I have an already existing string of manually mapped geographic regions as follows:
Czech Republic-Construction Emerging CEEMEA CEEMEA
Czech Republic-Residential Emerging CEEMEA CEEMEA
Czech-Slovakia Emerging CEEMEA CEEMEA
Daiichi Sankyo US Developed North America North America
Dailian Emerging China Asia
Daimaru Developed Japan Japan
Dairy products Other Other Other
Dalian Emerging China Asia
So basically as you can see, I am mapping such regions to proper geographic locations and companies if any to 'Other'. The new regions that I encounter, have spell mistakes, so i use a set of algorithms to check if I have encountered some strings which are close enough and already mapped, if so, i copy the mapping to the new regions.
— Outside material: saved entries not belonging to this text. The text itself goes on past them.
Simulation summary

orthorhombic Ni3PdO4 (space group Fmmm); r2SCAN meta-GGA; heat of formation: -1.0 eV/atom
tetragonal LaGeS (space group P4/nmm); rMS-RPBEl; heat of formation: -1.4 eV/atom
cubic ordered Zr0.5Ti0.5Mn2 (space group F-43m); DFT (PBEsol); heat of formation: -0.3 eV/atom
BiSb3P4Se4 (space group P1); vdW-DF-cx (remark: doubtful: it includes the strain energy of another functional's geometry); heat of formation: 0.0 eV/atom
tetragonal Sr2NaLaIr (space group P4/mmm); r2SCAN meta-GGA; heat of formation: -0.3 eV/atom
TiTa2Cr (space group P4/mmm); RPA@r2SCAN; heat of formation: 0.1 eV/atom
Hg7S4Te3 (space group R3m); HSE06 hybrid DFT (remark: doubtful: it includes the strain energy of another functional's geometry); heat of formation: -0.2 eV/atom
monoclinic CsSrSb2As2 (space group Pm); r2SCAN meta-GGA; heat of formation: -0.6 eV/atom
SrZn2AlSi (space group I4mm); r2SCAN meta-GGA; heat of formation: -0.3 eV/atom
monoclinic Pb4AtI7 (space group Cm); BEEF-vdW; heat of formation: -0.9 eV/atom
monoclinic ordered Ca2AuSb0.5P0.5 (space group P2/m); DFT (PBEsol); heat of formation: -0.9 eV/atom
Si3H12GaN (space group R3m); PET-MAD-S 1.6+D3(BJ) (machine-learned potential); heat of formation: 0.0 eV/atom
monoclinic HgBi2F8 (space group C2/m); r2SCAN+SOC; heat of formation: -2.2 eV/atom
trigonal Ca2AsH (space group P-3m1); r2SCAN meta-GGA; heat of formation: -0.8 eV/atom
triclinic ordered Hf0.5Zr0.5S0.5SeTe0.5 (space group P1); rVV10; heat of formation: -1.3 eV/atom
tetragonal ZnTl2SnAs4 (space group I-42m); DFT (PBEsol); heat of formation: 0.0 eV/atom
hexagonal divanadium nitride; HSE06 hybrid DFT; heat of formation: -1.1 eV/atom; vs experiment: formation enthalpy = -264.5 kJ/mol (298 K)
orthorhombic ordered Cd0.75Zn0.25Se (space group Amm2); optB86b-vdW (remark: doubtful: it includes the strain energy of another functional's geometry); heat of formation: -0.6 eV/atom
tetragonal Y2IrAuC (space group P4/mmm); PET-OMat-S (machine-learned potential); heat of formation: -0.8 eV/atom
tetragonal SrMgMnPt2 (space group I-4m2); HSE06 hybrid DFT (remark: not the ground state); heat of formation: -0.8 eV/atom
rhombohedral ordered In0.125Ga0.5Al0.375P (space group R3m); r2SCAN meta-GGA; heat of formation: -0.6 eV/atom
tetragonal MgLaPd2Ge (space group I-4m2); MS2; heat of formation: -0.7 eV/atom
triclinic ordered Ba0.5Sr0.5Al2O4 (space group P1); HSE06 hybrid DFT; heat of formation: -3.2 eV/atom
monoclinic Hg2Ag3 (space group C2/m); DFT-LDA (remark: doubtful: it includes the strain energy of another functional's geometry); heat of formation: 0.0 eV/atom
monoclinic InAlBSb3 (space group Cm); r2SCAN meta-GGA; heat of formation: 0.1 eV/atom
KNaCa2Br6 (space group R3); DFT (PBEsol); heat of formation: -2.0 eV/atom
rhombohedral Mg3Pd3In (space group R-3m); HSE06 hybrid DFT (remark: doubtful: it includes the strain energy of another functional's geometry); heat of formation: -0.7 eV/atom
AgInSe2 (space group P3m1); DFT-LDA (remark: doubtful: it includes the strain energy of another functional's geometry); heat of formation: -0.3 eV/atom; vs experiment: AgInSe2 (I-42d): formation enthalpy = -241.8 kJ/mol
L12 AuPd3 (space group Pm-3m); RPA@PBEsol (remark: doubtful: it includes the strain energy of another functional's geometry); heat of formation: -0.1 eV/atom
tetragonal MgMnSi (space group P4/nmm); vdW-DF-cx (remark: not the ground state; doubtful: it includes the strain energy of another functional's geometry); heat of formation: -0.2 eV/atom
β-selenium dioxide (space group Pmc21); DFT (PBEsol) (remark: doubtful: it includes the strain energy of another functional's geometry); heat of formation: -0.7 eV/atom; vs experiment: SeO2 (P42/mbc): formation enthalpy = -225.4 kJ/mol (298 K)
tetragonal Nb2PtAu (space group I4/mmm); DFT (PBEsol); heat of formation: -0.4 eV/atom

The following is the way I have used a set of algorithms.
//Levenshtein-Distance
if(LevenshteinDistance == 1)
Match string to existing entry.
else if(LevenshteinDistance == 2)
if(Jaro-Winkler > 0.85)
Match string to existing entry.
else if(LevenshteinDistance == 3)
if(WildCardMatching)
if(jaro-Winkler)
Match String to existing entry.
else
Add String to List for Manual Mapping.
else
Add String to List for Manual Mapping.
Wild Card Matching Algorithm:- http://www.geeksforgeeks.org/wildcard-character-matching/
Jaro-Winkler Algorithm:- Jaro–Winkler distance algorithm in C#
My question is even after this, i can still find entries that are mapped wrong, Eg:- Labor and Gabon. Is there a way to add more algorithm or change the way i am currently using these algorithms to make a better matching flow?
Thank you for any help.